*Exercise requirements*
Where "distance" occurs in a line of the entries below, copy that line.

Data for the task Start Marker

Simulation summary

According to r2SCAN, LaMgMnGe2 (I-4m2) has a magnitude of the Mg quadrupole coupling constant of 0.569 MHz, a highest Mg NQR frequency of 0.171 MHz, a manganese electric field gradient (V_zz) of -1.20 ×10²¹ V/m², a manganese electric field gradient (EFG) asymmetry parameter of 0.00, a magnitude of the Mn quadrupole coupling constant of 9.55 MHz and a highest Mn NQR frequency of 2.86 MHz.
At the r2SCAN level, Zn2Ga2Al3 (P-1) shows a magnitude of the Ga quadrupole coupling constant of 6.00 MHz and a highest Ga NQR frequency of 3.42 MHz.
According to r2SCAN+rVV10, AlGeSe (#166) has a magnitude of the Ge quadrupole coupling constant of 16.5 MHz, a highest Ge NQR frequency of 2.75 MHz, a selenium electric field gradient (V_zz) of -13.2 ×10²¹ V/m² and a selenium electric field gradient (EFG) asymmetry parameter of 0.00.
At the r2SCAN level, Cr2CoRh intermetallic (#139) shows a magnitude of the Co quadrupole coupling constant of 71.8 MHz, a highest Co NQR frequency of 15.2 MHz, a rhodium electric field gradient (V_zz) of -1.53 ×10²¹ V/m² and a rhodium electric field gradient (EFG) asymmetry parameter of 0.46.
According to r2SCAN+U, CrMn2SbO6 (#14) has a magnitude of the Cr quadrupole coupling constant of 6.62 MHz, a highest Cr NQR frequency of 3.41 MHz, an antimony electric field gradient (V_zz) of 2.95 ×10²¹ V/m², an antimony electric field gradient (EFG) asymmetry parameter of 0.24, a magnitude of the Sb quadrupole coupling constant of 38.8 MHz and a highest Sb NQR frequency of 11.5 MHz.
According to r2SCAN, the chromium nickel boride CrNi2B4 (#71) has a magnitude of the Ni quadrupole coupling constant of 16.3 MHz and a highest Ni NQR frequency of 8.42 MHz.
At the r2SCAN level, Ti6AlBi intermetallic (#38) shows a magnitude of the Bi quadrupole coupling constant of 99.8 MHz and a highest Bi NQR frequency of 16.4 MHz.
At the r2SCAN level, the ruthenium aluminum germanide Ru2AlGe (#51) shows a magnitude of the Ge quadrupole coupling constant of 8.17 MHz and a highest Ge NQR frequency of 1.36 MHz.
According to r2SCAN, NbPt6Cu (P4/mmm) has a magnitude of the Cu quadrupole coupling constant of 10.8 MHz and a highest Cu NQR frequency of 5.41 MHz.
At the r2SCAN+U level, the barium samarium molybdenum oxide Ba2SmMoO6 (#2) shows a magnitude of the Mo quadrupole coupling constant of 3.77 MHz and a highest Mo NQR frequency of 1.13 MHz.
At the r2SCAN level, stillwellite-type PrGeBO5 (#144) shows a magnitude of the B quadrupole coupling constant of 0.514 MHz and a highest B NQR frequency of 0.285 MHz.
According to r2SCAN, the calcium aluminum osmium oxide Ca2AlOsO6 (#14) has a magnitude of the Al quadrupole coupling constant of 0.842 MHz and a highest Al NQR frequency of 0.252 MHz.
According to r2SCAN, Sc2PtAl3 intermetallic (#166) has a magnitude of the Al quadrupole coupling constant of 3.25 MHz and a highest Al NQR frequency of 0.928 MHz.
According to r2SCAN, Sr2Zn4Ge3Bi (#115) has a magnitude of the Bi quadrupole coupling constant of 492 MHz and a highest Bi NQR frequency of 82.0 MHz.
According to r2SCAN, Mg2Ag8Ga intermetallic (#12) has a magnitude of the Ga quadrupole coupling constant of 3.92 MHz and a highest Ga NQR frequency of 2.08 MHz.
At the r2SCAN+rVV10 level, C12H8ClN3OS (#2) shows a magnitude of the S quadrupole coupling constant of 36.8 MHz, a highest S NQR frequency of 18.9 MHz, a chlorine electric field gradient (V_zz) of 34.8 ×10²¹ V/m², a chlorine electric field gradient (EFG) asymmetry parameter of 0.15, a magnitude of the Cl quadrupole coupling constant of 68.8 MHz and a highest Cl NQR frequency of 34.5 MHz.
At the r2SCAN+U level, K2VF5·H2O (#15) shows a magnitude of the V quadrupole coupling constant of 11.5 MHz, a highest V NQR frequency of 2.45 MHz, an oxygen electric field gradient (V_zz) of -13.6 ×10²¹ V/m², an oxygen electric field gradient (EFG) asymmetry parameter of 0.65, a magnitude of the O quadrupole coupling constant of 8.44 MHz and a highest O NQR frequency of 2.37 MHz.
According to r2SCAN, the barium platinum aluminum germanide Ba2Pt6AlGe (#12) has a magnitude of the Al quadrupole coupling constant of 15.0 MHz, a highest Al NQR frequency of 4.47 MHz, a germanium electric field gradient (V_zz) of -8.90 ×10²¹ V/m², a germanium electric field gradient (EFG) asymmetry parameter of 0.01, a magnitude of the Ge quadrupole coupling constant of 42.2 MHz and a highest Ge NQR frequency of 7.03 MHz.
At the r2SCAN level, the erbium vanadium oxide ErVO4 (#141) shows a magnitude of the O quadrupole coupling constant of 1.20 MHz and a highest O NQR frequency of 0.330 MHz.
According to r2SCAN+rVV10, CuS2O8 (#12) has a magnitude of the S quadrupole coupling constant of 6.81 MHz and a highest S NQR frequency of 3.64 MHz.
At the r2SCAN level, the strontium copper gold arsenide Sr2CuAu3As4 (#115) shows a magnitude of the Cu quadrupole coupling constant of 0.379 MHz and a highest Cu NQR frequency of 0.190 MHz.
According to r2SCAN+rVV10, Sr2PdPt3Bi4 intermetallic (#115) has a magnitude of the Pd quadrupole coupling constant of 4.50 MHz and a highest Pd NQR frequency of 1.35 MHz.
According to r2SCAN, NiCu4Zn intermetallic (#12) has a magnitude of the Zn quadrupole coupling constant of 5.86 MHz and a highest Zn NQR frequency of 1.76 MHz.
According to r2SCAN, Hf2NbSn (P4/mmm) has a magnitude of the Nb quadrupole coupling constant of 38.1 MHz, a highest Nb NQR frequency of 6.35 MHz, a tin electric field gradient (V_zz) of 0.14 ×10²¹ V/m² and a tin electric field gradient (EFG) asymmetry parameter of 0.00.
According to r2SCAN, Zr2CoZn intermetallic (#38) has a magnitude of the Zn quadrupole coupling constant of 15.2 MHz and a highest Zn NQR frequency of 4.52 MHz.
At the r2SCAN level, the barium copper scandium sulfide BaCuScS3 (#63) shows a magnitude of the Cu quadrupole coupling constant of 4.42 MHz, a highest Cu NQR frequency of 2.26 MHz, a scandium electric field gradient (V_zz) of 0.92 ×10²¹ V/m², a scandium electric field gradient (EFG) asymmetry parameter of 0.29, a magnitude of the Sc quadrupole coupling constant of 4.92 MHz and a highest Sc NQR frequency of 1.04 MHz.
According to r2SCAN, the copper zinc gallium selenide CuZnGaSe3 (#8) has a magnitude of the Zn quadrupole coupling constant of 4.38 MHz, a highest Zn NQR frequency of 1.17 MHz, a gallium electric field gradient (V_zz) of -3.82 ×10²¹ V/m², a gallium electric field gradient (EFG) asymmetry parameter of 0.41, a magnitude of the Ga quadrupole coupling constant of 15.8 MHz and a highest Ga NQR frequency of 8.11 MHz.
At the r2SCAN level, LaAu12Al6 intermetallic (#166) shows a magnitude of the Al quadrupole coupling constant of 3.23 MHz and a highest Al NQR frequency of 0.855 MHz.
At the r2SCAN level, Ca2NaSbO (#123) shows a magnitude of the Ca quadrupole coupling constant of 5.05 MHz, a highest Ca NQR frequency of 1.08 MHz, an antimony electric field gradient (V_zz) of 3.83 ×10²¹ V/m², an antimony electric field gradient (EFG) asymmetry parameter of 0.00, a magnitude of the Sb quadrupole coupling constant of 50.2 MHz and a highest Sb NQR frequency of 15.1 MHz.
According to r2SCAN, Sc2Pd2In intermetallic (#71) has a magnitude of the Pd quadrupole coupling constant of 226 MHz, a highest Pd NQR frequency of 67.6 MHz, an indium electric field gradient (V_zz) of 16.1 ×10²¹ V/m², an indium electric field gradient (EFG) asymmetry parameter of 0.54, a magnitude of the In quadrupole coupling constant of 300 MHz and a highest In NQR frequency of 48.9 MHz.
According to r2SCAN+rVV10, GaBa3Se4Cl (#62) has a magnitude of the Cl quadrupole coupling constant of 4.85 MHz and a highest Cl NQR frequency of 2.70 MHz.
At the r2SCAN level, Ca2Ni2Al (C2/c) shows a magnitude of the Ni quadrupole coupling constant of 12.5 MHz, a highest Ni NQR frequency of 6.30 MHz, an aluminum electric field gradient (V_zz) of -1.64 ×10²¹ V/m², an aluminum electric field gradient (EFG) asymmetry parameter of 0.46, a magnitude of the Al quadrupole coupling constant of 5.80 MHz and a highest Al NQR frequency of 1.67 MHz.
First-principles data

| crystal | symmetry | theory | result |
|---|---|---|---|
| Tl$_{2}$Cu$_{3}$AcF$_{12}$ | R$\bar{3}$m, #166 | r2SCAN meta-GGA | volume 15 Å³/atom |
| Ba$_{4}$PuRu$_{3}$O$_{12}$ | R$\bar{3}$m, #166 | r2SCAN meta-GGA | magnetic moment 0.0 μB/atom |
| CdSb2 | P-3m1 | r²SCAN+rVV10 | states at Fermi level with spin-orbit coupling 0.41 per eV per atom |
| C$_{11}$H$_{11}$CuNO$_{7}$ | P$\bar{1}$, #2 | r²SCAN+rVV10 | elastic constant (C24) -4.8 GPa; elastic constant (C25) -0.2 GPa; elastic constant (C26) -18.5 GPa; elastic constant (C34) -5.6 GPa; elastic constant (C35) -4.6 GPa; elastic constant (C36) -3.5 GPa |
| BaSrAsCl | R3m | HSE06 hybrid DFT | computed least direct gap 1.95 eV; computed band gap with spin-orbit coupling 1.78 eV |
| Tl$_{3}$Ce$_{3}$InS$_{8}$ | R$\bar{3}$m, #166 | r²SCAN+rVV10 | volume 28 Å³/atom |
| ordered Mg$_{0.5}$Zn$_{0.5}$In | R$\bar{3}$m, #166 | r2SCAN meta-GGA | reflectance (450 nm) 86 %; reflectance (550 nm) 84 %; reflectance (633 nm) 83 %; reflectance (650 nm) 83 % |
| C$_{16}$H$_{12}$F$_{3}$NO$_{3}$ | P$\bar{1}$, #2 | HSE06 hybrid DFT | computed least direct gap 2.93 eV; computed band gap with spin-orbit coupling 2.93 eV |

According to DFT-HSE06, a (100) slab of VO (space group P4/nmm) (film 7.0 angstroms in thickness) has a density of electronic states g(E) within roughly 0.2 eV on either side of the Fermi level of 0.352 states/eV per atom.

At the DFT-PBEsol level, Sr₂Pd₄Sn₃As (space group P4̄m2) shows a density of electronic states g(E) within roughly 0.4 eV on either side of the Fermi level of 0.512 states/eV per atom.

At the HSE12s level, a (001) slab of Li₂O (space group Pnma) (film 11.7 angstroms in thickness) shows a calculated smallest valence-to-conduction band gap at the same k-point of 4.043 eV.

According to r2SCAN-L, a neutral La vacancy in La2Ir3NiP4 (space group P-4m2) (40-atom cell) has a density of electronic states g(E) within roughly 0.4 eV on either side of the Fermi level of 0.531 states/eV per atom.

According to r2SCAN+D3(BJ), the Ge_Ga defect in AgGaP₂Se₆ (space group P3̄1c) (site fraction 1/4) has a cell length a of 6.379 angstrom, a c-axis lattice parameter of 13.32 angstrom, a mean distance between the dopant and its 6 nearest neighbours of 2.706 angstrom and a volume change per atom of 0.125 %.

At the DFT-r2SCAN level, the neutral Cᵢ defect in Ru₂Co₃NiAl₆ (space group Pmmm) (24 atoms per supercell) shows a density of electronic states g(E) within roughly 0.4 eV on either side of the Fermi level of 0.310 states/eV per atom, a spin polarization P close to the Fermi level of 23.30 %, a cell spin magnetic moment of 3.525 Bohr magnetons and a largest local magnetic moment (spin contribution) of 0.845 Bohr magnetons.

At the vdW-DF3-opt1 level, the neutral Au_Sn defect in SrAu₄Sn (space group F4̄3m) (pure-element reservoirs, 24-atom supercell) (remark: doubtful: it includes the strain energy of another functional's geometry) shows a formation energy E_f of 0.17 eV.

According to DFT-HSE06, the neutral Teᵢ defect in HgZn₅Se₃Te₃ (space group P3m1) (36 atoms per supercell) (remark: doubtful: the result may have an error that comes from the set-up or the analysis) has a maximum change in position of a host atom of 1.886 angstrom.

According to PBEsol+U, the (110) surface of TiGeO4 (space group C2/m) (10.5 Å film) (remark: doubtful: it includes the strain energy of another functional's geometry) has a surface energy σ of 0.79 J/m².

According to DFT-r2SCAN, the S_Sb defect (site 7 of 7) in In₄Al₃Sb₇ (space group Cm) (site fraction 1/21) has a cell length a of 7.806 angstrom, a lattice parameter b of 4.516 angstrom, a c-axis lattice parameter of 25.87 angstrom, a mean distance between the dopant and its 4 nearest neighbours of 2.630 angstrom and a volume change per atom of -0.674 %.

At the r2SCAN-L level, the (110) surface of La3Pd2Au3 (space group Cmcm) (7.7 Å film) shows a density of electronic states g(E) within roughly 0.2 eV on either side of the Fermi level of 0.679 states/eV per atom.

According to DFT-PBEsol, the neutral V_Li defect (site 2 of 3) in Li₅IrO₄ (space group C2/m) (30 atoms per supercell) (remark: doubtful) has a mean outward displacement of first-shell atoms from the defect site of 0.101 angstrom and a maximum change in position of a host atom of 0.115 angstrom.

According to DFT (LDA), a (010) slab of TaMn₂B₄ (space group Immm) (film 7.8 angstroms in thickness) (remark: doubtful: it includes the strain energy of another functional's geometry) has a surface energy σ of 4.23 J/m².

At the WC level, the (11-20) surface of RbScS2 (space group R-3m) (5.7 Å film) shows an electron affinity (EA) of 2.41 eV.

At the r2SCAN+D3(BJ) level, a (112̄0) slab of MgTi₂C (space group R3̄m) (film 4.6 angstroms in thickness) shows an E_vac − E_F of 3.35 eV.

According to DFT-r2SCAN, Ga₂Te₅ (space group I4/m) has a calculated band gap of 1.28 eV. As measured, Ga2Te5 (I4/m) has a smallest direct gap of 1.36 eV (film, optical absorption corrected for scattering).

According to EV93, H substituting for O in CrGaB2O6 (space group R-3) (1 in 24) has a calculated widest band gap in the vicinity of the Fermi level of 0.958 eV and a calculated energy gap between occupied and unoccupied states of 0.248 eV.

According to DFT-PBEsol, LuSc3Ge4 (space group Cm) has a K_0 of 97 GPa.

At the DFT-r2SCAN level, the neutral V_F defect (next to 1 Hg and 2 Li) in Li₂HgHF₆ (space group C2/m) (pure-element reservoirs, 30-atom supercell) shows a formation energy E_f of 1.09 eV.

At the DFT-HSE06 level, a (101̄0) slab of K₅LiSb₂ (space group R3̄m) (film 5.1 angstroms in thickness) shows an electron affinity (EA) of 1.60 eV.

At the DFT-PBEsol level, the neutral V_Si defect (site 3 of 3) in La₂TiIr₃Si₄ (space group P4̄m2) (30 atoms per supercell) shows a density of electronic states g(E) within roughly 0.4 eV on either side of the Fermi level of 0.711 states/eV per atom.

At the DFT-r2SCAN level, Sc2GaBN4 (space group P1) (remark: doubtful: a reported test of magnetic order or of stability may not show what is said of it) shows a volume per atom of 12.0 A^3/atom.

According to DFT-PBEsol, a (100)-cut slab of NbNiAs (with a thickness of about 9 Å) has a density of electronic states g(E) within roughly 0.2 eV on either side of the Fermi level of 0.723 states/eV per atom.

According to PBEsol+D3(BJ), AgAu₅Cu₁₀ (space group Immm) (remark: doubtful: it includes the strain energy of another functional's geometry) has a mixing energy relative to Au₃Cu₅ and Ag₃Cu₅ in the Cmmm structure of -25.76 meV/atom.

First-principles data

Crystal  Symmetry  System  Theory  Result
Ga2N3P3Sb4  P3m1  on the lattice of Ga2Al4N3P3  PBEsol  D(E) averaged from about 0.4 eV below to about 0.4 eV above EF 0.293 states/eV per atom
Au3BiGaSb  P21/m  -  WC  D(E) averaged from about 0.4 eV below to about 0.4 eV above EF 0.373 states/eV per atom
Ru2Cu3PtAl6  P4/mmm  -  PBEsol  D(E) averaged from about 0.4 eV below to about 0.4 eV above EF 0.284 states/eV per atom; Voigt–Reuss–Hill shear modulus 71.39 GPa; Young's modulus (Voigt–Reuss–Hill average) 187.5 GPa; C11 230.4 GPa; C12 129.2 GPa; C13 144.5 GPa
AlCoTi3W  Amm2  -  MS-PBEl  D(E) averaged from about 0.4 eV below to about 0.4 eV above EF 0.732 states/eV per atom; DOS spin polarization near EF 17.11 %; largest single-site spin moment (m_max) 1.506 μB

Computed values

Formula & Theory & Result \\
\hline
cubic HfPdSn(100) on a rhombohedral Ca2AsI(10-14) substrate & r²SCAN+rVV10 & interfacial work of separation 1.65 J m-2; minimum atom–atom distance between film and substrate 2.70 Å; interface dipole potential 1.49 eV \\
tetragonal Zn3P2(101) on an orthorhombic AlGaN2(010) [wurtzite (10-10)] substrate & r²SCAN+rVV10 & interfacial work of separation 1.31 J m-2; minimum atom–atom distance between film and substrate 2.01 Å; interface dipole potential 0.08 eV \\
cubic CdTe(100) on a cubic AgI(100) substrate, fit 2 & r²SCAN+rVV10 & interfacial work of separation 0.99 J m-2; d_min across the interface 2.72 Å; interface dipole energy -0.37 eV \\
tetragonal Sr2Nb5O9(001) on an orthorhombic TiGe2(111) substrate & r²SCAN+rVV10 & interfacial work of separation 1.22 J m-2; minimum atom–atom distance between film and substrate 2.74 Å; interfacial contact potential -2.37 eV \\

Data for the task End Marker

*Answer box*
According to r2SCAN+D3(BJ), the Ge_Ga defect in AgGaP₂Se₆ (space group P3̄1c) (site fraction 1/4) has a cell length a of 6.379 angstrom, a c-axis lattice parameter of 13.32 angstrom, a mean distance between the dopant and its 6 nearest neighbours of 2.706 angstrom and a volume change per atom of 0.125 %.
According to DFT-r2SCAN, the S_Sb defect (site 7 of 7) in In₄Al₃Sb₇ (space group Cm) (site fraction 1/21) has a cell length a of 7.806 angstrom, a lattice parameter b of 4.516 angstrom, a c-axis lattice parameter of 25.87 angstrom, a mean distance between the dopant and its 4 nearest neighbours of 2.630 angstrom and a volume change per atom of -0.674 %.
cubic HfPdSn(100) on a rhombohedral Ca2AsI(10-14) substrate & r²SCAN+rVV10 & interfacial work of separation 1.65 J m-2; minimum atom–atom distance between film and substrate 2.70 Å; interface dipole potential 1.49 eV \\
tetragonal Zn3P2(101) on an orthorhombic AlGaN2(010) [wurtzite (10-10)] substrate & r²SCAN+rVV10 & interfacial work of separation 1.31 J m-2; minimum atom–atom distance between film and substrate 2.01 Å; interface dipole potential 0.08 eV \\
tetragonal Sr2Nb5O9(001) on an orthorhombic TiGe2(111) substrate & r²SCAN+rVV10 & interfacial work of separation 1.22 J m-2; minimum atom–atom distance between film and substrate 2.74 Å; interfacial contact potential -2.37 eV \\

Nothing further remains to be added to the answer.